Using the text on investing as a limited partner, decide whether each statement below agrees with it. Answer yes or no for each and quote the deciding words exactly.
(a) In a syndication, the Limited Partners are the managers.
(b) A "new development" project might bring no return during the first year.
(c) The exemptions let smaller enterprises raise capital without the costly and lengthy requirements.

(Reading passage):
□ □ □

Investing as a Limited Partner - What to Know?

by Christopher Levarek

“Knowledge is not power, it is only potential. Applying that knowledge is power. Understanding why and when to apply that knowledge is wisdom!”

- Takeda Shingen


real estate knowledge

Investing into real estate can be different for the average W-2 earner then what they are used to. Traditionally most W-2 investors only understand or know investing through the use of stocks, bonds mutual funds, index funds or simply letting their “retirement plan” do the investing for them. However, an alternative to such investments is the path of investing into “syndications”. If you are new to the term syndication check out our blog here on the subject in depth.

These syndications, a partnering of people and resources to buy real estate, are in general similar frameworks to existing companies/stock holders found on the Stock Exchange. Syndications are composed of General Partners (managers) and Limited Partners (investors). Limited Partners invest into the syndication for ownership, returns, tax benefits and the General Partners manage the investment to deliver upon the business plan of the syndication.

Ok, so what should a limited partner be aware of? What is important to understand for investing into a syndication? Why would anyone invest into a syndication?

Not all Syndications are Created Equal

Asset Class

A syndication can be done on multiple types of real estate assets whether apartments, mobile home parks, self-storage, senior-housing, student-housing, development, etc. Assets vary but the principal is the same and that is to purchase a real estate asset with investor and general partners capital/work to deliver a return/benefit.

real estate syndication

However, the asset class of the investment is very important to understand for the investor. Investing into a “new development” project might not yield any kind of return for the first year. Why? It is fairly obvious that if the property is not yet built, it can’t really collect rents and therefore can’t pay investors as easily. So asset type of the syndication is important to know for an LP and the overall pros/cons of the business model of said asset should be understood.

Syndication Legal Entity

Syndications are typically completed using something called Rule 506 Regulation D Exemptions. In brief, companies usually have to register as a “seller of securities” and pay large fees to be able to raise capital for investments but these exemptions allow smaller enterprises the ability to raise capital without such costly/lengthy requirements.

□ □ □

(Data below):
Calculated properties

r2SCAN+U gives monoclinic KAcCuO₃ (space group C2/m) a convex hull distance ΔE_hull of 6 meV/atom, a density of 6.40 g/cm^3 and a ΔE_f with SOC of -2.214 eV/atom. HSE gives Cr2(SO4)3 (space group P21/c) a computed electronic band gap of 4.75 eV. r²SCAN predicts that rhombohedral Au₂GaSb (space group R3m) has a Sb quadrupolar coupling magnitude of 31.4 MHz and a Sb NQR frequency ν_NQR (highest line) of 9.42 MHz. r²SCAN predicts that Ni3GeB (space group P63/mmc) has a computed electronic band gap of 0.00 eV. r2SCAN shifted to the HSE06 gap predicts that PdPtSbO6 (space group C2/c) has a n(0) of 3.22, an electronic dielectric constant of 10.4, a real refractive index (589 nm) of 3.35, a long-wavelength Δn of 0.274, a birefringence (λ = 589 nm) of 0.811 and a photon energy at which the direct absorption coefficient reaches 1 μm⁻¹ of 1.31 eV. r²SCAN predicts that monoclinic K₆Cu₂O₅ (space group C2/m) has a convex hull distance ΔE_hull of 52 meV/atom, a crystal binding energy relative to isolated atoms of 3.25 eV/atom and a density of 2.94 g/cm^3. r²SCAN predicts that trigonal ZrTi₃Sb₂As₂ (space group P3m1) has an optical absorption per unit volume of a small spherical particle in water between 400 and 700 nm of 13 μm²/μm³ and an optical absorption per unit volume of a small spherical particle in water between 700 and 1350 nm of 5.6 μm²/μm³. r²SCAN predicts that PbAl3(BO3)4 (space group R32) has a B–O nearest-neighbor distance of 1.37 Å, an Al–O nearest-neighbor distance of 1.86 Å and a Pb–O nearest-neighbor distance of 2.38 Å. r2SCAN with spin–orbit coupling gives triclinic C₁₃H₁₁Cl₂NO₂S (space group P-1) a valence-band spin-splitting energy of 0.00 meV, a spin-splitting coefficient α_VB of 0.00 eV Å, a spin splitting of the conduction band of 0.00 meV and a spin-splitting coefficient α for conduction electrons of 0.00 eV Å. r2SCAN+U predicts that monoclinic TlCr₃O₈ (space group C2/m) has an asymptotic Curie temperature of -9.2 K. r²SCAN gives tetragonal HfNi₁₂Ga₃ (space group P4/mmm) an average partial charge on hafnium by Bader partitioning of 1.59 e, an average partial charge on nickel by Bader partitioning of -0.24 e and an average partial charge on gallium by Bader partitioning of 0.45 e. r2SCAN+rVV10 shifted to the HSE06 gap gives triclinic C₁₁H₁₆N₂O₃ (space group P-1) a refractive index at 589 nm in a direction 23° from the b axis of 1.58, a refractive index at 589 nm for light polarized at 15° to a of 1.77 and an index of refraction at 589 nm for light polarized 24° from the c-axis of 1.92. r²SCAN gives orthorhombic La₃PtAu₂ (space group Immm) a La 5d partial density of states at the Fermi level per eV per La atom of 0.79, a La 4f partial density of states at the Fermi level per eV per La atom of 0.085, a Pt 5d partial density of states at the Fermi level per eV per Pt atom of 0.044 and an Au 5d partial density of states at the Fermi level per eV per Au atom of 0.030. r2SCAN shifted to the HSE06 gap gives monoclinic Y₅O₄(TeO₃)₂Cl₃ (space group C2/m) a n(0) of 1.94, an electronic dielectric constant of 3.78, a real refractive index (589 nm) of 1.98, a long-wavelength Δn of 0.088, a birefringence (λ = 589 nm) of 0.096 and an Abbe coefficient of 34. r²SCAN gives hexagonal Zr₂Fe₃Al (space group P6₃/mmc) a G of 80.9 GPa, an elastic modulus (E) of 201 GPa, a Poisson's ratio ν of 0.24, a density of 6.83 g/cm^3, a modulus of hydrostatic compression of 129 GPa and a universal anisotropy factor A_U of 0.25. HSE predicts that orthorhombic AcMnO₂S (space group Cmcm) has a computed electronic band gap of 3.26 eV. r²SCAN gives monoclinic TmYb₂(BO₃)₂ (space group C2/m) a B–O nearest-neighbor distance of 1.40 Å, a Tm–O nearest-neighbor distance of 2.16 Å and an Yb–O nearest-neighbor distance of 2.40 Å. r²SCAN predicts that cubic rubidium borohydride (space group F-43m) has a formation enthalpy of -0.45 eV/atom. In the lab, RbBH4 (Fm-3m) shows a formation enthalpy of -246 kJ/mol (298 K). r2SCAN+U predicts that tetragonal Li₂MnHfO₄ (space group I-4m2) has a formation enthalpy of -2.78 eV/atom. r²SCAN gives monoclinic Ac₅Nb₂O₁₂ (space group C2/m) a largest sphere-integrated spin magnetic moment of 0.21 Bohr magnetons. r2SCAN+U gives olivine MgCoSiO₄ a valence-band separation E_v1 − E_v2 within the VBM spin channel of 0.00 eV. r²SCAN gives monoclinic CdSe₂O₅ (space group C2/c) a compression modulus of 37 GPa. r²SCAN gives tetragonal La₂RhPd₃Al₄ (space group P-4m2) a La 5d partial density of states at the Fermi level per eV per La atom of 1.06, a La 4f partial density of states at the Fermi level per eV per La atom of 0.098, a Rh 4d partial density of states at the Fermi level per eV per Rh atom of 0.68, a Pd 4d partial density of states at the Fermi level per eV per Pd atom of 0.26 and an Al 3p partial density of states at the Fermi level per eV per Al atom of 0.71. r²SCAN predicts that Sc5Ni2As (space group I4/mcm) has an average partial charge on scandium by Bader partitioning of 1.33 e, an average partial charge on nickel by Bader partitioning of -2.12 e and an average partial charge on arsenic by Bader partitioning of -2.19 e. r2SCAN+rVV10 predicts that monoclinic Sr₂Sn₂N (space group P2₁/m) has a reflectance at 450 nm of 41 %, a reflectance at 550 nm of 37 %, a reflectance at 633 nm of 38 % and a reflectance at 650 nm of 38 %. r2SCAN+rVV10 predicts that rhombohedral Y₈PTe₄Se₃ (space group R-3m) has a reflectance dip wavelength of 420 nm and a reflectance at the local minimum of the reflection spectrum of 19 %. r²SCAN predicts that cubic Ba₁₂Ag₆In (space group Im-3) has an In 5p PDOS per atom integrated over occupied states of 3.7 and an occupied In 5p band centre relative to E_F of -0.56 eV. r2SCAN+U predicts that WP3O9 (space group Cc) has a convex hull distance ΔE_hull of 0.0 meV/atom and a density of 4.02 g/cm^3. r²SCAN predicts that La3Ge3Si2 (space group Cmcm) has an imaginary part of the interband dielectric function at 3 eV of 13 and an imaginary part of the interband dielectric function at 5 eV of 8.4. r2SCAN+rVV10 shifted to the HSE06 gap predicts that Fr3K(TeO3)2 (space group P-3m1) has a photon energy at which the direct absorption coefficient reaches 1 μm⁻¹ of 4.66 eV, a computed absorption edge offset above E_g of 0.11 eV, a photon energy at which the direct absorption coefficient reaches 10 μm⁻¹ of 4.74 eV, a coefficient of direct absorption for 589 nm light of 0.00 per μm and an ideal solar cell efficiency for a 0.5 μm thick absorber with direct absorption only of 0.0 %. HSE gives Ba2AlSnS5 (space group Cmc21) a computed electronic band gap of 0.34 eV. r2SCAN+rVV10 gives CsNpSe2 (space group P63/mmc) an absolute value of the spin moment μ_S at the Np site (SOC included) of 3.62 Bohr magnetons and a total m_s (with SOC) of 3.88 μB per formula unit.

The (100) surface of W2RuPt in I4/mmm (7.8 Å film) was studied in PET-OMat-S (machine-learned potential), where its specific surface energy equals 3.11 J m⁻². Within r2SCAN, InO7ScSi2 in Imma, No. 74 is found to have an effective mass of electrons of 0.49 mₑ. The (010) facet of intermetallic Ca3Zn4 in Immm, No. 71 (t_film = 8.8 Å) was studied in PBEsol, where its work function φ equals 3.15 eV. Within r2SCAN, carbon replacing oxygen (C(O)) (site 2 of 2) in Nb4O5 (niobium oxide) in P42/nmc, No. 137 (1-in-20 replacement) is found to have a D(E) averaged from about 0.4 eV below to about 0.4 eV above EF of 0.361 states/eV per atom. The (001) surface of WPt2 in Cmcm (11.3 Å film) was studied in PBEsol, where its D(E) averaged from about 0.2 eV below to about 0.2 eV above EF equals 0.525 states/eV per atom. Zr2TiSi2 in P4/mbm was studied in HSE06, where its D(E) averaged from about 0.2 eV below to about 0.2 eV above EF equals 0.646 states/eV per atom. A neutral vacancy on the oxygen sublattice (V(O)) (next to 1 Ta) in Ba2TaO4 (barium tantalum oxide) in I4/mmm, No. 139 (35-atom simulation cell) was studied in PBEsol, where its D(E) averaged from about 0.4 eV below to about 0.4 eV above EF equals 0.350 states/eV per atom. Silicon replacing carbon (Si(C)) in COTi2 in I41/amd, No. 141 (1-in-8 replacement) was studied in r2SCAN, where its lattice parameter a equals 4.326 Å, its length of lattice vector c equals 8.893 Å, its ⟨dNN⟩ (dopant site, 6-fold coordination) equals 2.320 Å and its lattice volume change on a per-atom basis equals 4.416 %. SrAs2S6 in P-31m was studied in HSE06, where its mass per unit volume equals 3.394 g cm⁻³, its average nearest-neighbor distance equals 2.413 Å, its lattice parameter a equals 6.058 Å, its length of lattice vector c equals 6.616 Å and its As–neighbour distance averaged over the 6 closest atoms equals 2.338 Å. Within AM05, Au substituting for Cu (next to 3 In and 6 Y) in YCuIn in P31m (1 in 9) (remark: doubtful: it includes the strain energy of another functional's geometry) is found to have an energy of substitution of -1.14 eV. Y2MnFe3Ge4 (yttrium manganese iron germanide) in C222, No. 21 was studied in PBEsol, where its total magnetic moment per atom equals 0.50 Bohr magnetons per atom. BaRu2O6 (barium ruthenium oxide) in Pbam, No. 55 was studied in PBEsol, where its compression modulus equals 145 GPa. Sodium replacing strontium (Na(Sr)) in intermetallic SrPt4Ga2Al in R-3m, No. 166 (1-in-4 replacement) was studied in PET-OMAD-S (machine-learned potential), where its energy of substitution equals 1.74 eV. Within PBEsol, the (11-20) surface of Nb4ZnSnC2 in P-6m2 (6.3 Å film) is found to have a D(E) averaged from about 0.2 eV below to about 0.2 eV above EF of 0.750 states/eV per atom. Within HSE06, the (0001) surface of 9R Li in R-3m (14.9 Å film) (remark: doubtful: it includes the strain energy of another functional's geometry) is found to have a specific surface energy of 0.49 J m⁻². A neutral vacancy on the gallium sublattice (V(Ga)) (site 3 of 4) in ordered GaSe0.75S0.25 in Pmc21, No. 26 (32-site supercell, all Δμ = 0 relative to the elemental phases) was studied in LDA (remark: doubtful: it includes the strain energy of another functional's geometry), where its defect formation enthalpy ΔHf equals 2.53 eV. Within SevenNet-0 (machine-learned potential), Ta4VB6 (tantalum vanadium boride) in P2/m, No. 10 is found to have a volume of 10.4 Å³/atom. Within HSE06, the (100) surface of BeCd4Te5 in Imm2 (8.9 Å film) is found to have a theoretical minimum vertical band gap of 2.410 eV. Within r2SCAN, a neutral vacancy on the niobium sublattice (V(Nb)) (next to 3 Al, 12 Fe and 1 Ta) in intermetallic TaNb2Fe8Al in P3m1, No. 156 (36-atom simulation cell) is found to have a mean radial displacement of the defect's first coordination shell (positive outward) of -0.019 Å and a maximum displacement of a host atom from its unrelaxed position of 0.150 Å. Within N12, the (100) facet of Y2RhAl4Ge2 (yttrium rhodium aluminum germanide) in I4/mmm, No. 139 (t_film = 6.2 Å) is found to have a D(E) averaged from about 0.2 eV below to about 0.2 eV above EF of 0.494 states/eV per atom. The (110) facet of intermetallic Sr4ZnIn in P4/mmm, No. 123 (t_film = 11.2 Å) was studied in r2SCAN+SOC (remark: doubtful: it includes the strain energy of another functional's geometry), where its specific surface energy equals 0.47 J m⁻². The (110) surface of Ca2Hf3O8 in C2/m (10.9 Å film) was studied in N12 (remark: doubtful: it includes the strain energy of another functional's geometry), where its specific surface energy equals 1.07 J m⁻². A neutral Si vacancy in Nb2VSi2 in P4/mbm (30-atom cell) was studied in HSE12s, where its D(E) averaged from about 0.4 eV below to about 0.4 eV above EF equals 0.423 states/eV per atom. Within r2SCAN, a free-standing 2D crystal of I2Se2Zr is found to have an ionization potential of 6.09 eV. Within r2SCAN+D3(BJ), a free-standing 2D crystal of MnV2S6 (manganese vanadium sulfide) in C2/m, No. 12 (layer count 1) is found to have a total magnetic moment per atom of 0.54 Bohr magnetons per atom. The (100) facet of CaGePt2Si in P4/nmm, No. 129 (t_film = 8.5 Å) was studied in r2SCAN, where its D(E) averaged from about 0.2 eV below to about 0.2 eV above EF equals 0.528 states/eV per atom. Within HSE06, Y4Ag4SeS3Te4 in Cm is found to have a theoretical bandgap of 2.28 eV. The (100) facet of Ti3GaC (titanium gallium carbide) in P4/mbm, No. 127 (t_film = 5.8 Å) was studied in HISS, where its theoretical bandgap equals 0.00 eV. A neutral vacancy on the rhodium sublattice (V(Rh)) (site 1 of 2) in intermetallic Rh4PtAl5 in P4/mmm, No. 123 (40-site supercell, all Δμ = 0 relative to the elemental phases) was studied in LAK (remark: doubtful: it includes the strain energy of another functional's geometry), where its defect formation enthalpy ΔHf equals 2.13 eV. Within PBEsol, aluminum replacing nickel (Al(Ni)) in A15 NiV3 (1-in-8 replacement) is found to have a D(E) averaged from about 0.4 eV below to about 0.4 eV above EF of 1.261 states/eV per atom. Within SevenNet-l3i5 (machine-learned potential), the (101) facet of Hf2MnB2 (hafnium manganese boride) in P4/mbm, No. 127 (t_film = 4.4 Å) is found to have a specific surface energy of 2.68 J m⁻². Within PET-OMat-S (machine-learned potential), intermetallic Sr2MgIn2 in P4/mbm, No. 127 is found to have a C44 of 19.13 GPa, a Poisson's ratio from the Hill-averaged bulk and shear moduli of 0.320, a longitudinal wave speed cL in a polycrystal of 3.102 km/s, a vt (polycrystal) of 1.595 km/s and a θD^el of 164.3 K.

□ □ □

(Worked solution):
(a) No: "General Partners (managers) and Limited Partners (investors)"
(b) Yes: "might not yield any kind of return for the first year"
(c) Yes: "these exemptions allow smaller enterprises the ability to raise capital without such costly/lengthy requirements"